Try to write two types of tests:

  • a unit test for the roll_dice function. Since it uses random numbers, you will need to set the random seed, pre-calculate what sequence of dice throws you get with that seed, and use that in your test.

  • a test of the yahtzee function which considers the statistical probability of obtaining a “Yahtzee” (5 dice with the same value after three throws), which is around 4.6%. This test will be an integration test since it tests multiple functions including the random number generator itself.

import random
from collections import Counter


def roll_dice(num_dice):
    return [random.choice([1, 2, 3, 4, 5, 6]) for _ in range(num_dice)]


def yahtzee():
    """
    Play yahtzee with 5 6-sided dice and 3 throws.
    Collect as many of the same dice side as possible.
    Returns the number of same sides.
    """

    # first throw
    result = roll_dice(5)
    most_common_side, how_often = Counter(result).most_common(1)[0]
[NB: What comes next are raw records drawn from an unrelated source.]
Computed values

We ran r2SCAN on Al4As3Sb (#38) and found that its minimum optical phonon frequency ω_min at the Γ point (imaginary modes negative) is 61.98 cm^-1, its orientation-averaged phonon thermal conductivity at 300 K is 49.16 W/m-K and its lattice thermal conductivity (κ_xx + κ_yy + κ_zz)/3 at 300 K with one isotope per element is 49.97 W/m-K. When InTiAl2Sb4 (#82) is calculated with r2SCAN (remark: doubtful: the run may have ended in a false, metastable or unconverged electronic or spin state), the minimum optical phonon frequency ω_min at the Γ point (imaginary modes negative) is -131.5 cm^-1.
crystal & space group & method & density of electronic states at εF [per eV per atom] \\
\hline
tetragonal VMnB4 & I-4m2 & DFT-r2SCAN & 0.38 \\
C6HN2OS4 & Fdd2 & r²SCAN+rVV10 & 0.29 \\
tetragonal Ir2HfGa & I4/mmm & DFT-r2SCAN & 0.20 \\
orthorhombic Nb2Rh3Pt & Cmmm & DFT-r2SCAN & 0.77 \\
SrAu3Ga5 & Cmcm & DFT-r2SCAN & 0.26 \\
rhombohedral Ni3ZrS3 & R-3 & DFT-r2SCAN & 0.23 \\
trigonal Ca2Ni4GeSi & P-3m1 & DFT-r2SCAN & 0.54 \\
orthorhombic Ti3VNi2 & Pmma & DFT-r2SCAN & 0.86 \\
orthorhombic Sr2Pd5As3 & Ibam & DFT-r2SCAN & 0.58 \\
tetragonal Pd4Pt5Sn4 & I4/m & DFT-r2SCAN & 0.40 \\
tetragonal TaVPt6 & P4/mmm & DFT-r2SCAN & 0.32 \\
tetragonal LaAu3Ga4 & P4/mmm & DFT-r2SCAN & 0.43 \\
orthorhombic La6Zn5Al & Cmmm & DFT-r2SCAN & 1.00 \\
orthorhombic Sc6Mg2Fe & Amm2 & DFT-r2SCAN & 0.93 \\
gamma2-CoZn13 & - & DFT-r2SCAN & 0.18 \\
rhombohedral Zr3PdZn8 & R3m & DFT-r2SCAN & 0.33 \\
MgRu2Sn & P4/mmm & DFT-r2SCAN & 0.91 \\
monoclinic SrZnAl & C2/m & DFT-r2SCAN & 0.54 \\
cubic Ir7Pt & Fm-3m & DFT-r2SCAN & 1.00 \\
tetragonal ScMg4Pd15 & P4/mmm & DFT-r2SCAN & 0.88 \\
orthorhombic La2Mg3Ag4 & Cmce & DFT-r2SCAN & 0.71 \\
Sc10As3Se3 & P-62m & DFT-r2SCAN & 0.47 \\
tetragonal MnFe8 & I4/mmm & DFT-r2SCAN & 0.70 \\
MoCrP2 & Imm2 & DFT-r2SCAN & 0.39 \\
Ba2Au3In4Bi & P-4m2 & DFT-r2SCAN & 0.38 \\
rhombohedral Ba2Pt3RhO12 & R-3m & DFT-r2SCAN & 0.26 \\
monoclinic Sr5Pd2Zn5 & C2/m & DFT-r2SCAN & 0.56 \\
orthorhombic V3W2Mo3 & Immm & DFT-r2SCAN & 0.51 \\
trigonal Ba3YZr2O9 & P-3m1 & DFT-r2SCAN & 0.38 \\
monoclinic La3Cu2Sn4 & C2/m & DFT-r2SCAN & 0.35 \\
orthorhombic TiNbB2 & Amm2 & DFT-r2SCAN & 0.40 \\
tetragonal Ba3SrZn2 & P4mm & r²SCAN+rVV10 & 0.89 \\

    # we keep the most common side
    target_side = most_common_side
    num_same_sides = how_often
    if num_same_sides == 5:
        return 5

    # second and third throw
    for _ in [2, 3]:
        throw = roll_dice(5 - num_same_sides)
        num_same_sides += Counter(throw)[target_side]
        if num_same_sides == 5:
            return 5

    return num_same_sides


if __name__ == "__main__":
    num_games = 100

    winning_games = list(
        filter(
            lambda x: x == 5,
            [yahtzee() for _ in range(num_games)],
        )
    )

    print(f"out of the {num_games} games, {len(winning_games)} got a yahtzee!")

Designing an end-to-end test

In this exercise we will practice designing an end-to-end test. In an end-to-end test (or integration test), the unit is the entire program. We typically feed the program with some well defined input and verify that it still produces the expected output by comparing it to some reference.
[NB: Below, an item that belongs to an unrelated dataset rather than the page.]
{"compound": "Cl_Ni substitutional defect at the (101) twin boundary in MnP-type NiSi", "system": "solute at its minimum-energy site, area per solute 1.01 nm²", "method": "DFT-r2SCAN", "closest Cl-Ni separation at the solute atom [Å]": 2.21, "closest Cl-Si separation at the solute atom [Å]": 2.98, "Bader charge of the Cl solute [e]": -0.59, "site volume of the Cl solute from Voronoi tessellation [Å^3]": 16.6}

Design-8: Design (but not write) an end-to-end test for the uniq program

To have a tangible example, let us consider the uniq command. This command can read a file or an input stream and remove consecutive repetition. The program behind uniq has been written by somebody else, it probably contains some functions, but we will not look into it but regard it as “black box”.
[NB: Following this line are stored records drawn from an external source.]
DFT results

Compound  Symmetry  System  Method  Remark  Result
Br-covered Ge(111)  -  reaction H(g) + Br* → HBr(g) (abstraction by a radical) at a surface Ge atom, 1.25 nm² cell  HSE06-D3(BJ)//r2SCAN+rVV10 with a CCSD(T) cluster correction  not checked against measurements  adsorption energy of the reactant before it reacts (negative values mean binding) -0.01 eV; net reaction energy including product desorption, from separated reactants to separated products -0.72 eV; reaction energy to the adsorbed product state, referenced to the separated reactants, before desorption -1.08 eV; energy of desorption of the gaseous product 0.36 eV
lanthanum-doped HfO2 in the polar Pca2_1 phase, La on 6.25% of cation sites with compensating V_O on 1.56% of O sites  -  (001) film, -2% epitaxial strain, one Hf30La2O63 SQS supercell  r2SCAN+rVV10  -  ρ 10.477 g/cm3; ω_eff of the polar phonons 311 cm-1
gas-phase dissociative electron attachment e⁻ + SiMe(OH) → Si(OH) + CH3⁻  -  -  r2SCAN-D4//ωB97X-D3(BJ)  not checked against measurements  minimum energy thermochemically required for the reaction at 0 K 3.06 eV
hydroxylated wurtzite ZnO(0001) (5.6 bridging OH/nm²)  -  O atom (bonded to H and C, and to Zn of the surface; accepting an H bond from O, donating an H bond to O) of intact adsorbed EtOH, areal coverage of 0.92 per square nanometer  r2SCAN on r2SCAN+rVV10 geometries  the slab has an unscreened polarization field; at best metastable, as a reacted form is lower; a bond of the surface opens  O Bader charge (ground state) -1.24 e; final-state partial charge on O from Bader analysis, including the charge of the core hole -0.74 e; adsorbate's uptake of Bader electrons in response to core ionisation (overstates the charge transfer) 0.24
gas-phase ion-pair formation e⁻ + SiEt2Cl2 → SiEt2Cl⁺ + Cl⁻ + e⁻  -  -  ωB97M-V//ωB97X-D3(BJ)  not checked against measurements  minimum energy thermochemically required for the reaction at 0 K 7.86 eV
exchange reaction HF + [TeOF(OH)4]⁻ ⇌ H2O + [TeOF2(OH)3]⁻ in aq. solution  -  -  PBE0-D3(BJ)/SMD//B3LYP-D4 with no outer waters  not checked against measurements, and ωB97M-V/SMD's mean absolute error on binding constants is 8.1 log units  log10(K_eq) at T = 25 °C 4.7
3C-SiC  F-43m  interstitial H next to interstitial H, in its lowest form at each charge  DFT-r2SCAN  not checked against measurements  lowest principal elastic dipole moment at charge 0 (positive sign: defect expands the lattice) 7.8 eV; middle principal value of the elastic dipole tensor P_ij at q = 0 (positive = expands the crystal) 7.8 eV; highest principal component of the elastic dipole tensor, P_max (charge state 0, positive for expansion of the host) 20.4 eV
CrB-type niobium monoboride  -  monocrystalline with (111) top facet, current flow along [10-1], zero surface specularity  r2SCAN + a Boltzmann size-effect model  not checked against measurements; its bulk resistivity comes from a calculation that missed its lab check  electrical resistivity as a 5 nm thin film at 295 K 22.9 μΩ cm; electrical resistivity as a 10 nm thin film at 295 K 17.0 μΩ cm; electrical resistivity as a 20 nm thin film at 295 K 13.7 μΩ cm
(0001) face of beta-Si3N4 bearing 6.0 NH2 and 6.0 NH species per square nanometre  -  O atom (in CH2O; bonded to C, and to Si of the surface; accepting an H bond from N) of reacted HCHO (turned into CH4NO (with NH2 from the slab, on Si)), areal coverage of 0.67 per square nanometer  HSE06 ΔSCF on r2SCAN+rVV10 geometries  not checked against measurements; other products may be lower  chemical shift ΔE_b of the oxygen 1s binding energy relative to oxygen bonded to carbon in HCHO vapour -3.89 eV
single Mn dopant replacing a host atom 2.4 Å under the Al(111) surface  -  -  RPBE on rescaled rev-vdW-DF2 geometries  the same calculation in rev-vdW-DF2 missed its lab check on pure metals  substitutional incorporation energy of an isolated Mn atom, with the displaced Al placed in solid Al -3.55 eV; segregation energy ΔE_seg referenced to a like site 4.7 Å beneath the surface (negative values favour this site) 0.14 eV
the aqueous cleavage of the Si-Ge bond of Si(GeH3)(OH)2-GeH3 (a cluster model of SiGe) by HF2⁻  -  3 further explicit waters, etchant at 1 mol/L, associative path  ωB97M-V/SMD//B3LYP-D4  this method missed its lab check  electronic energy of the product complex relative to the isolated reactants -154.8 kJ/mol
amorphous InGaZnO4 with 6.9 OH per nm²  -  reaction O-H* + SnMe4 → O-SnMe3* + CH4 (first ligand exchange), 1.16 nm² cell  r2SCAN+rVV10  one patch of a glass that a learned potential made  E_HOMO (slab, vs. vacuum, before reaction) -5.87 eV; energy of the slab's lowest unoccupied state relative to the vacuum level before reaction -4.00 eV; change in outward dipole moment per cell from the initial surface to the transition state 0.43 e Å
gaseous NbCl3⁻  -  quartet, anion of: niobium trichloride  ωB97M-V//ωB97X-D3(BJ)  the doublet is spin-contaminated, so the true gap may differ much  relative electronic energy of the doublet state (quartet = 0) 0.50 eV
monoclinic HfO2  P21/c  Ni on Hf's site, charge 0, spin 1, about C1 symmetry, nucleus: O with 1 Ni at 2.08 Å and 3 Hf at 2.09 to 2.20 Å, 2.08 Å from the atom with the most spin  DFT-HSE06  the ground state is unsure  isotropic ¹⁷O hyperfine constant A_iso -27.2 MHz; ¹⁷O anisotropic HFCC A_aniso (A∥ = A_iso + 2A_aniso) -6.27 MHz; ¹⁷O quadrupole coupling constant -1.79 MHz; asymmetry of the EFG tensor 0.23; net unpaired spin inside the atomic Voronoi polyhedron 0.071 electrons; atomic s spin population ρ_s (PAW sphere) 0.007 electrons
bare C54-phase TiSi2(001)  -  reaction [C4H7O]* + Hf(NMe2)4 → NMe2* + [C4H7O]Hf(NMe2)3* (Hf(NMe2)4 = tetrakis(dimethylamido)hafnium) at a full inhibitor layer of butanal (bound by butanal → C4H7O* + H*; 3.8 per nm²), 1.57 nm² of surface per supercell  optB88-vdW//r2SCAN+rVV10  not checked against measurements; from a constrained structure, not a true saddle; the slab has a lower form  transition-state level, with the zero of energy at the separated reactants 0.43 eV; activation energy from the adsorbed state 1.73 eV
the reaction CH3CH(CH3)O* → CH3C(CH3)O* + H* on Mo(110)  -  -  rev-vdW-DF2  not checked against measurements  energy change of the surface reaction, each species adsorbed on its own 0.02 eV
amorphous In-Ga-Zn oxide (In:Ga:Zn = 3:1:1)  -  O atom (bonded to 4 In; 3.42 Å from the defect) at an O vacancy (charge +2; the missing O was bonded to 4 In; nearest metals In at 2.3 Å, In at 2.4 Å, In at 2.5 Å, In at 2.6 Å and In at 3.6 Å)  DFT-r2SCAN  such values missed their lab check; a learned potential made the glass  ¹⁷O quadrupolar coupling constant C_Q 2.87 MHz; asymmetry η_Q of the quadrupole coupling tensor 0.31
α-cristobalite SiO2(101) slab terminated by 4.9 single Si–OH groups per nm² of surface  -  etch step (*O)2SiF2 + CH3F(g) → (*O)SiF3 + *OCH3 (CH3F breaking the Si-O back bond; once the site has reacted with 1 HF), simulation box with 1.63 nm² in-plane area  r2SCAN+rVV10  -  equilibrium length of the product's new Si-F bond 1.57 angstrom; equilibrium length of the product's new O-C bond 1.45 angstrom
gas-phase dissociative electron attachment e⁻ + Sn(nBu)Cl2 → Sn(nBu)Cl + Cl⁻  -  -  ωB97M-V//ωB97X-D3(BJ)  not checked against measurements  minimum energy thermochemically required for the reaction at 0 K -1.03 eV
the gas-phase dissociative ionization e⁻ + AlH3(SMe2) → AlH3 + Me2S⁺ + 2 e⁻  -  -  B2GP-PLYP-D3(BJ)//ωB97X-D3(BJ)  not checked against measurements  minimum energy thermochemically required for the reaction at 0 K 9.41 eV
Mo3Ir  Pm-3n, No. 223  cell and coordinates from the r²SCAN meta-GGA  DFT-PBEsol  the lattice has imaginary phonons at 295 K in one or more functionals  Sharvin conductance per unit area through the (001) plane 0.816 ×10¹⁵ S/m²; Sharvin conductance per unit area through the (110) plane 0.901 ×10¹⁵ S/m²; Sharvin conductance per unit area through the (111) plane 0.957 ×10¹⁵ S/m²
gas-phase reaction AsH2(OMe) → AsH + MeOH  -  -  CCSD(T)//PBE0-D3(BJ)  not checked against measurements; the products need a change of spin  ΔH‡_298K for a single step 209.0 kJ/mol
isolated neutral Nb–Xe diatomic system  -  lowest electronic state found, head-on collision, vs. center-of-mass energy  scalar-relativistic Hartree-Fock  not checked against measurements  minimum internuclear distance at a collision energy of 1 eV 2.624 angstrom; minimum internuclear distance at a collision energy of 3 eV 2.300 angstrom; minimum internuclear distance at a collision energy of 10 eV 1.951 angstrom; minimum internuclear distance at a collision energy of 30 eV 1.630 angstrom; minimum internuclear distance at a collision energy of 100 eV 1.287 angstrom; minimum internuclear distance at a collision energy of 300 eV 0.986 angstrom
amorphous Ga-Zn oxide (Ga:Zn = 1:1)  -  Ga atom (neighbours O at 1.87, 1.89 and 1.89 Å; nearest metal Zn at 3.07 Å; 1.91 Å from the defect) with the most spin in its sphere at an O vacancy holding one H (charge 0; as H on metal; the missing O was bonded to 2 Ga and 1 Zn; nearest metals Ga at 1.9 Å, Ga at 1.9 Å, Zn at 2.0 Å, Ga at 3.6 Å and Ga at 3.6 Å)  DFT-r2SCAN  not checked against measurements; a learned potential made the glass; it may ionize in a larger cell; this method's Ga and In couplings were 30 to 70% too small in two measured radicals; the isotropic part lacks core polarization; this form is never the stable one in HSE06  isotropic component of the ⁶⁹Ga hyperfine coupling tensor 3445 MHz; smallest-magnitude principal value of the ⁶⁹Ga hyperfine tensor 3378 MHz; ⁶⁹Ga HFC tensor principal value of intermediate magnitude 3379 MHz; largest-magnitude principal value of the ⁶⁹Ga hyperfine tensor 3577 MHz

If we have a file called repetitive-text.txt containing:

(all together now) all together now
(all together now) all together now
(all together now) all together now
(all together now) all together now
(all together now) all together now
another line
another line
another line
another line
intermission
more repetition
more repetition
more repetition
more repetition
more repetition
(all together now) all together now
(all together now) all together now

… then feeding this input file to uniq like this:

$ uniq < repetitive-text.txt

… will produce the following output with repetitions removed:

(all together now) all together now
another line
intermission
more repetition
(all together now) all together now

How would you write an end-to-end test for uniq?

Design-9: More end-to-end testing

  • Now imagine a code which reads numbers and produces some (floating point) numbers. How would you test that?

  • How would you test a code end-to-end which produces images?

Design-10: Create an actual end-to-end test

Often, you can include tests that run your whole workflow or program. For example, you might include sample data and check the output against what you expect. (including sample data is a great idea anyway, so this helps a lot!)

We’ll use the word-count example repository https://github.com/coderefinery/word-count.

As a reminder, you can run the script like this to get some output, which prints to standard output (the terminal):

$ python3 statistics/count.py data/abyss.txt

Your goal is to make a test that can run this and let you know if it’s successful or not. You could use Python, or you could use shell scripting. You can test if these two lines are in the output: the 4044 and and 2807.

Python hint: subprocess.check_output will run a command and return its output as a string.

Bash hint: COMMAND | grep "PATTERN" (“pipe to grep”) will be true if the pattern is in the command.

Keypoints

  • Pure functions (these are functions without side-effects) are easiest to test. And also easiest to reuse in another code project since they don’t depend on any side-effects.

  • Classes can be tested but it’s somewhat more elaborate.